Question

Find the equation of a straight line passing through the intersection of 2x + 5y − 4 = 0 with the X-axis and parallel to the line 3x − 7y + 8 = 0.

Answer 1

⇒ Substitute y = 0 into the equation 2x + 5y − 4 = 0:

2x + 5(0) − 4 = 0

2x = 4

∴ x = 2

The point of intersection is (2, 0).

⇒ The line is parallel to 3x − 7y + 8 = 0, rewriting it into the slope-intercept form, y = mx + c to find the slope (m₁):

−7y = −3x − 8

`y = 3/7 x + 8/7`

∴ The slope (m₁) of the given line is `3/7`.

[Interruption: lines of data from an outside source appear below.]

Relaxed crystal structures

Ra2HgGe (Fm-3m), relaxed in r2SCAN+rVV10:
{"group": "Fm-3m", "cell": {"a": 8.341}, "sites": [["Ra", "8c", 0.25, 0.25, 0.25], ["Hg", "4b", 0.5, 0.5, 0.5], ["Ge", "4a", 0, 0, 0]]}

GeTe2 (P42/nmc), relaxed in r2SCAN+rVV10:
{"group": "P4_2/nmc", "origin": 1, "cell": {"a": 4.05, "c": 11.761}, "sites": [["Ge", "2a", 0, 0, 0], ["Te", "4d", 0, 0.5, 0.1414]]}

CsGeBi (P63mc), relaxed in r2SCAN+rVV10:
{"group": "P6_3mc", "cell": {"a": 4.321, "c": 14.014}, "sites": [["Ge", "2a", 0, 0, 0], ["Bi", "2b", "1/3", "2/3", 0.0957], ["Cs", "2b", "1/3", "2/3", 0.8076]]}

PbGePo2 (R3m), relaxed in r2SCAN+rVV10:
{"group": "R3m", "cell": {"a": 4.459, "c": 22.781}, "sites": [["Pb", "3a", 0, 0, 0], ["Ge", "3a", 0, 0, 0.499], ["Po", "3a", 0, 0, 0.7469], ["Po", "3a", 0, 0, 0.2304]]}

PbGeTe2 (Cm), relaxed in r2SCAN+rVV10:
{"group": "Cm", "cell": {"a": 7.774, "b": 4.365, "c": 7.641, "beta": 108.98}, "sites": [["Pb", "2a", 0.025, 0, 0.008], ["Ge", "2a", 0.539, 0, 0.507], ["Te", "2a", 0.2392, 0, 0.7267], ["Te", "2a", 0.7566, 0, 0.2739]]}
Relaxed crystal structures

Mn6FeCo (P4/mmm), relaxed in r2SCAN:
{"group": "P4/mmm", "cell": {"a": 5.597, "c": 3.252}, "sites": [["Mn", "2e", 0, 0.5, 0.5], ["Mn", "4j", 0.2491, 0.2491, 0], ["Fe", "1b", 0, 0, 0.5], ["Co", "1d", 0.5, 0.5, 0.5]]}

⇒ Since the line is parallel, its slope (m₂) is the same:

`m_2 = 3/7`

⇒ Using the point-slope formula with `m = 3/7` and the point (2, 0):

y − y₁ = m(x − x₁)

`y - 0 = 3/7 (x - 2)`

`y = 3/7 x - 6/7`   ...[Multiplying entire equation by 7]

7y = 3x − 6

⇒ Rearranging the above equation in the standard form (Ax + By + C = 0),

3x − 7y − 6 = 0

Hence, the equation of the straight line is 3x − 7y − 6 = 0.